Not long ago I wrote about an apology by the United Church Last November to women who spent time in denominational maternity homes and were often shamed into giving give up their newborn children for adoption. I support this apology first of all for the sake of those who were emotionally abused and robbed of the opportunity to raise these children. The apology also educated me about an aspect of the United Church of which I had no previous knowledge. I need to see and hear about this.
Yesterday the Irish Prime Minister, Micheal Martin, apologized for an even greater wrong, the horrendous history of mother and child homes in that country, and did so in conjunction with the release of an extensive investigation and report. Of the more than 50,000 children born in the homes approximately 9,000 died. The Irish government said the report revealed the country had a "stifling, oppressive and brutally misogynistic culture" and again the church -- in this case the Roman Catholic church, perpetrated this crime up until the last home home was closed in 1998.
Facing the truth of grievous wrongs is rarely easy, but absolutely necessary. Repenting of sins, past and present, personal and collective, is essential Apologies are inadequate on their own, but may be the first step in reconciliation and restitution.
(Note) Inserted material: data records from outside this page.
{"formula": "Ga6Cu5Au9", "sg": "Imm2", "xc": "ML-r²SCAN", "imaginary part of the interband dielectric function at 0.75 eV": 80}
{"formula": "Ag2ZnFeF7", "sg": "Imma", "case": "(110) surface, from the bulk band edges", "xc": "ML-r²SCAN", "electron affinity (EA) [eV]": 4.99}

{"compound": "Nb2 O8 Zn1 Zr1", "space_group": "P2", "method": "ML-HSE06", "birefringence magnitude": 0.13}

Cd0.475Hg0.475Ba2CuO4.007 is characterized by a room-temperature ML-estimated linear expansion coefficient of 12.0 10⁻⁶/K.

tetragonal Cu3Co3In2(1 1 2) [No. 115]
functional: ML-r2SCAN+rVV10
surface energy: 1.60 J/m2

ZnMn3O(PO4)3 [P21/m]
functional: ML-r2SCAN+U+rVV10
bulk modulus: 91 GPa

monoclinic Hf2Pd3Cu2 [No. 12]
functional: ML-r2SCAN meta-GGA
formation energy: -0.54 eV/atom

amorphous Sb0.14Te0.02Se0.84
functional: ML-r2SCAN with HSE06's shift
remark: a learned potential made the glass; this method failed a lab check
estimated Tauc gap: 1.21 eV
Machine-learning estimates for real and hypothetical materials.

| Compound | Space group | Method | Density of electronic states at ε_F [per eV per atom] |
|---|---|---|---|
| Tl8Ga3Bi3Pb2 | P1 | ML-r2SCAN | 0.406 |
| Ti4Pd3Ni | R-3m | ML-r2SCAN | 0.95 |
| La6PdP2Te3 | P1 | ML-r2SCAN | 0.563 |
| Ti17Al12 | I-43m | ML-r2SCAN | 0.600 |
| SiMgRu2Ge2 | P4mm | ML-r2SCAN | 0.362 |
| Ca2CuZn7 | P-4m2 | ML-r2SCAN | 0.451 |
| Ag3Rh12Sn | P4/mmm | ML-r2SCAN | 1.15 |
| LiScTi2Zn4 | P2_1/m | ML-r2SCAN | 0.393 |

Estimates, from a fitted model

For each compound: ML-estimated ε_∞; ML-estimated volume per atom [Å³]; ML-estimated hardness [GPa]; ML-estimated Debye temperature θ_D [kelvin]
Y₀.₅₅VBi₀.₄₅O₄ (I4₁/amd) | 4.66 13.7 5.4 380
Sr₄Fe₃.₉₅Zn₀.₀₅O₁₁ | 7.4 12.1 7.7 460
Tm₂Zn₃Cr₆Ag₂S₁₆ | 7.7 18.9 4.24 300
AuP₂ (Pa-3) | 15.7 18.4 5.7 280
SmTa2In3Te2N6 | 9.1 17.3 6.1 290
Mg₀.₁Be₀.₉Te (F-43m) | 6.6 23 3.38 310
Cs₃Ce₃MnIn₂S₁₀ | 4.50 29 2.06 200
EuTiPO₆ | 3.82 11.9 7.6 490
Zn₀.₅₆Cd₀.₄₄S | 5.1 22 1.67 270
K₀.₈Tl₀.₂Br (Pm-3m) | 2.80 36 0.167 150
Te₀.₁₃Se₀.₈₇ | 10.4 27 0.84 160
NaMg₃As₅Si₂ | 8.5 23 4.37 290
BaZn₃Zr₄O₁₂ | 4.26 12.4 9.9 500
Al₀.₁In₁.₉Se₃ | 6.7 28 1.99 180
Sr₂Mg₂Fe₁₂O₂₂ | 4.83 11.6 7.6 500
TeF₆ | 1.90 15.2 1.22 180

Within ML-r²SCAN, Mg and Ta on each other's sites in TaMg2 in Immm (charge: 0) is found to have a swap energy ΔE$_{swap}$ for two nearby atoms of 1.0 eV.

Estimates, from a fitted model

For each compound: ML-estimated band gap [eV]; ML-estimated highest optical phonon frequency [cm⁻¹]; ML-estimated linear thermal expansion coefficient [10⁻⁶/K]
CeSeAsO5, 3.2 882 10.8
In3AsP2, 1.1 320 5.0
I4 WBr4O, 1.9 727 28.8
NaYHgSe3, 2.3 226 16.1
AgLaSnS4, 1.9 344 12.1
S0.75Se0.25PdZn, 1.3 320 13.0
RbAg5Te3, 0.61 165 27.6
ordered Cd0.8Hg0.2O, 2.0 427 13.4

Learned estimates of DFT results for known or invented materials

Formula; Symmetry; Case; Theory; Remark; Result
O8Pd3Ta2; Pbam; oxygen-site vacancy; ML-hybrid DFT (HSE06); further charges may be stable; transition level ε(+1/0) measured from the VBM 0.81 eV
Eu on InAlAs2(001); -; -; ML-DFT (r2SCAN); -; interface energy per unit area -3.04 J/m²
FeAl on GaP(001); -; -; ML-DFT (r2SCAN); -; interface energy per unit area 0.85 J/m²
Im-3m Nb(100) on Pm-3m YPd3(111); -; -; ML-r2SCAN+rVV10; this method failed a lab check; interfacial work of separation 3.32 J/m²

# Properties predicted by machine learning for real and hypothetical materials (not calculations)

## TaMn4Pt (F-43m)
ML-r2SCAN results
plasma frequency: 2.00 eV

| Compound | Space group | Theory | Spin-splitting coefficient α_CB [eV Å] |
|---|---|---|---|
| BiAc4KO8 | Cmmm, No. 65 | ML-r2SCAN+SOC | 0.000 |
| Co2ZnO3 | Pmm2, No. 25 | ML-r2SCAN+SOC | 0.053 |
| HgCu2Br4 | I-42m, No. 121 | ML-r2SCAN+SOC | 0.128 |
| Mg2Po8As6Pb3 | P3, No. 143 | ML-r2SCAN+SOC | 0.986 |
| LiI | Fm-3m | ML-r2SCAN+SOC | 0.000 |
| Na3AlIn2H6F14 | Pnma | ML-r2SCAN+SOC | 0.000 |
| Sn3Te2I2 | P2/c, No. 13 | ML-r2SCAN+SOC | 0.000 |
| TlSbGeS3 | P21/m, No. 11 | ML-r2SCAN+SOC | 0.000 |
| HgBeRb3CsF8 | P-3m1, No. 164 | ML-r2SCAN+SOC | 0.000 |
| CsZr2Br9 | P2/c | ML-r2SCAN+SOC | 0.000 |
| Al7TbLa2Ac6O24 | Pm-3m, No. 221 | ML-r2SCAN+SOC | 0.000 |
| InAg3Rb2O4 | Pnnm, No. 58 | ML-r2SCAN+SOC | 0.000 |
| Cs2AgGaF6 | Fm-3m | ML-r2SCAN+SOC | 0.000 |
| K2PbO3 | P63/mmc | ML-r2SCAN+SOC | 0.000 |
| Sr4BHN4 | Cmcm, No. 63 | ML-r2SCAN+SOC | 0.000 |
| K3As5O9 | P31m | ML-r2SCAN+SOC | 0.077 |
| K2PtCl6O18 | R-3, No. 148 | ML-r2SCAN+SOC | 0.000 |
| V2Cd2SrO8 | R-3, No. 148 | ML-r2SCAN+SOC | 0.000 |
| KLiCaCl4 | P21/m | ML-r2SCAN+SOC | 0.000 |
| C15H19NO2Te | R-3 | ML-r2SCAN+SOC | 0.000 |
| Sc3TlS5 | P31c, No. 159 | ML-r2SCAN+SOC | 0.093 |
| Hf2Bi2O5S2 | I4/mmm, No. 139 | ML-r2SCAN+SOC | 0.000 |
| LiAg3S2 | R-3m, No. 166 | ML-r2SCAN+SOC | 0.000 |
| WLuO4Br | P4/nmm, No. 129 | ML-r2SCAN+SOC | 0.000 |
| NbLiO3 | Pnma, No. 62 | ML-r2SCAN+SOC | 0.000 |
| InSeO3Cl | Pbca, No. 61 | ML-r2SCAN+SOC | 0.000 |
| Ag3Nb2IF18 | R-3, No. 148 | ML-r2SCAN+SOC | 0.000 |
| NaXe3F12As | P21, No. 4 | ML-r2SCAN+SOC | 0.077 |
| BiAg3La2Ca3F18 | P-1, No. 2 | ML-r2SCAN+SOC | 0.000 |
| AlKPo2 | P63/mmc, No. 194 | ML-r2SCAN+SOC | 0.000 |
| InIr2Ta2Sb | P-4m2, No. 115 | ML-r2SCAN+SOC | 0.097 |
| YSeF | C2/m, No. 12 | ML-r2SCAN+SOC | 0.000 |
Compound & Space group & Method & Work function φ [eV] \\
\hline
K$_{2}$Os$_{3}$B$_{5}$(2 1 0) & C2, No. 5 & ML-DFT (r2SCAN) & 3.15 \\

I must say that when I heard of the thousands of deaths of innocent children my blood boiled at the thought of sanctimonious priests (a small percentage) who claim that they are pro-life (actually anti-abortion) that they told voters in the United States that if they didn't vote Republican in the last election that tthey weren't Christian heir souls would be in peril. This view was not supported by most bishops, nor the pope, but it was the height of hypocrisy and arrogance in my estimation. Didn't Jesus say something about removing the log from our own eyes first?